◆ **WHAT THIS TASK INVOLVES**: Your answer should be an exact copy of the lines from the start of the entries to the line containing "γ 0.6 J m⁻²", both included.

───── DATA TO EXAMINE ─────

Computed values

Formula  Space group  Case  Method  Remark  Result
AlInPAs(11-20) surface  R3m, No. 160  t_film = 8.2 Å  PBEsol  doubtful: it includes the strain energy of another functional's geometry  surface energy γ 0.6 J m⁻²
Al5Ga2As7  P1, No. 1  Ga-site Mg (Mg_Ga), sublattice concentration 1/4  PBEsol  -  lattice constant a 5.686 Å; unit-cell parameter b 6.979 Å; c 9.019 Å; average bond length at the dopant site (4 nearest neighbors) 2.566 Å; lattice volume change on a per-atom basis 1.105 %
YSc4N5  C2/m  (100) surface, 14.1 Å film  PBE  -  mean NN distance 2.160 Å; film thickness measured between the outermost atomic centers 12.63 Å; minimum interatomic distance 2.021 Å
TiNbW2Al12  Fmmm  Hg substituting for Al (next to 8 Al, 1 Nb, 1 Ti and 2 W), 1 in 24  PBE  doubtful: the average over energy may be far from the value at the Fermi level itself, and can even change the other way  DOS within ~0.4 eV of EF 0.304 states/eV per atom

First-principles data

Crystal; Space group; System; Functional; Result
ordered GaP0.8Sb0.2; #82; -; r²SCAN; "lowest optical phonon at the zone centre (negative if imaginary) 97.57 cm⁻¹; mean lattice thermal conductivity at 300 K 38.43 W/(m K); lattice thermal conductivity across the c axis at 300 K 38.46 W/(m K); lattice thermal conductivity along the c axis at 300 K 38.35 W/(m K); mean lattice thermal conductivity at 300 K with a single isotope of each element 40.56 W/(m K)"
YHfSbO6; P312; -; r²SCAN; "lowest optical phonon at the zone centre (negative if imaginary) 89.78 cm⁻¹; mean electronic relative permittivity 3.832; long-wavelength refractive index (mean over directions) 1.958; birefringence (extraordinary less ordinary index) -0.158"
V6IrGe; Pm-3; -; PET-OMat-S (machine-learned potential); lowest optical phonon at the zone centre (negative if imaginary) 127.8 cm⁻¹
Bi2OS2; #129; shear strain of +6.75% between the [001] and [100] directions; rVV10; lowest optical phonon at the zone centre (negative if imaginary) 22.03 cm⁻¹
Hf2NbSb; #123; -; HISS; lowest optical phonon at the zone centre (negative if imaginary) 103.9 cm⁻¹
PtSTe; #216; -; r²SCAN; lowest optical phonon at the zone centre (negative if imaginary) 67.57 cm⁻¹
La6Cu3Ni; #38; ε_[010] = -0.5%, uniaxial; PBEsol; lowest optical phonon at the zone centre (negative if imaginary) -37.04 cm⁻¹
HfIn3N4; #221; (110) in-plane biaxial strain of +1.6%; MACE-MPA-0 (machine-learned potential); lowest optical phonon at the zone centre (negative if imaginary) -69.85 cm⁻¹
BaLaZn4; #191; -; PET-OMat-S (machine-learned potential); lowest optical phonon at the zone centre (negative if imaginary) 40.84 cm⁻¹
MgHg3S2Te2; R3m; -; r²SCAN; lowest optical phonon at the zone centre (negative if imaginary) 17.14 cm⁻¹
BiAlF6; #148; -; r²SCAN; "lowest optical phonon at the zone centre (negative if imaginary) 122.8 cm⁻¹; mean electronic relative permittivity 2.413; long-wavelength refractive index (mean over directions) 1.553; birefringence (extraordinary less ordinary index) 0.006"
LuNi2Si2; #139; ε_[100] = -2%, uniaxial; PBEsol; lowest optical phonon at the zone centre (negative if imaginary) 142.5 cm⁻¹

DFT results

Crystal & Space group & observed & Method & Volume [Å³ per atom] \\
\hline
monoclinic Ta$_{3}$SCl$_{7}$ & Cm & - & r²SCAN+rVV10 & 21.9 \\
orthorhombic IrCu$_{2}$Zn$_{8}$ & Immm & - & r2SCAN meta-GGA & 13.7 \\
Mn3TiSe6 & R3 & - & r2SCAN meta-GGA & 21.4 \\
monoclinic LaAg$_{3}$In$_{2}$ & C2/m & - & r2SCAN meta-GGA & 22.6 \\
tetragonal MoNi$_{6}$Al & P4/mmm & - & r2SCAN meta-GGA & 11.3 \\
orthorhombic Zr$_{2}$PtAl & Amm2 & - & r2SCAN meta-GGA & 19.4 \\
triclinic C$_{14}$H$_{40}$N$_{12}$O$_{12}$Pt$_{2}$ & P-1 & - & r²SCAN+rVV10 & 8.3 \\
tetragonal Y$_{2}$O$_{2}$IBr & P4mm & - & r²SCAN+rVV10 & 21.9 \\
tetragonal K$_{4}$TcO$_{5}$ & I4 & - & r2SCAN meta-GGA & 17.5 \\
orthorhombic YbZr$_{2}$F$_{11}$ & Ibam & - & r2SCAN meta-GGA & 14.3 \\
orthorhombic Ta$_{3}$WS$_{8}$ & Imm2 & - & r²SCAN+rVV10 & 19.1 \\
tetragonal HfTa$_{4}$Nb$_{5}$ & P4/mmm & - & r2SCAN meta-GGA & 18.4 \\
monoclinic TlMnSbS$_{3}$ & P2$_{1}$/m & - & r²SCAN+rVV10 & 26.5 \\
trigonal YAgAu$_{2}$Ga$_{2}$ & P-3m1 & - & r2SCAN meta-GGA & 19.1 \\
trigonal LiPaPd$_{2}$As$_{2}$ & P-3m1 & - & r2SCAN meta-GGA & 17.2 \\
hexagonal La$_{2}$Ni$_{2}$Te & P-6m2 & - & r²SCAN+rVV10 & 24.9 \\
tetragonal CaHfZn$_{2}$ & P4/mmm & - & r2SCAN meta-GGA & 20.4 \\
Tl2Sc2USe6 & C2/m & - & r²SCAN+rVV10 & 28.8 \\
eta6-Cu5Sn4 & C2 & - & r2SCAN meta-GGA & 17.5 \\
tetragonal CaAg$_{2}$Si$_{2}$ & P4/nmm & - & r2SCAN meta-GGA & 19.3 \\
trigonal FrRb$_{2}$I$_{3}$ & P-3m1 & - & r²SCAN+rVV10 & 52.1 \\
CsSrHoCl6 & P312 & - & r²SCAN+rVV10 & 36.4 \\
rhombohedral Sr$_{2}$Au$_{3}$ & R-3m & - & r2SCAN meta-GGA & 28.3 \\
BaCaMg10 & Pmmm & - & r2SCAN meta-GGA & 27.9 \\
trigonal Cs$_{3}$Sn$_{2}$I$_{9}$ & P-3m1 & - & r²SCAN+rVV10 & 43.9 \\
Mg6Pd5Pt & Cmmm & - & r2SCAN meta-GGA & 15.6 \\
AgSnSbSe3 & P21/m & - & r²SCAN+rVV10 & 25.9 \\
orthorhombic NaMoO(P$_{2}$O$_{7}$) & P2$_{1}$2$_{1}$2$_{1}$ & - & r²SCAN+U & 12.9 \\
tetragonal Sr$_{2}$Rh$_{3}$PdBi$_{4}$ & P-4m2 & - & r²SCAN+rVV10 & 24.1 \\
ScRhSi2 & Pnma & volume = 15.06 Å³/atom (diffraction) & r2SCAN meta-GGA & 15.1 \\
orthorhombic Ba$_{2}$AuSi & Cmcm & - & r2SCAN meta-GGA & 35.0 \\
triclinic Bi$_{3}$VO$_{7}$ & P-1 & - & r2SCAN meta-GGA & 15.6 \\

─────

◆ **OUTPUT OF THE EXERCISE**:
Computed values

Formula  Space group  Case  Method  Remark  Result
AlInPAs(11-20) surface  R3m, No. 160  t_film = 8.2 Å  PBEsol  doubtful: it includes the strain energy of another functional's geometry  surface energy γ 0.6 J m⁻²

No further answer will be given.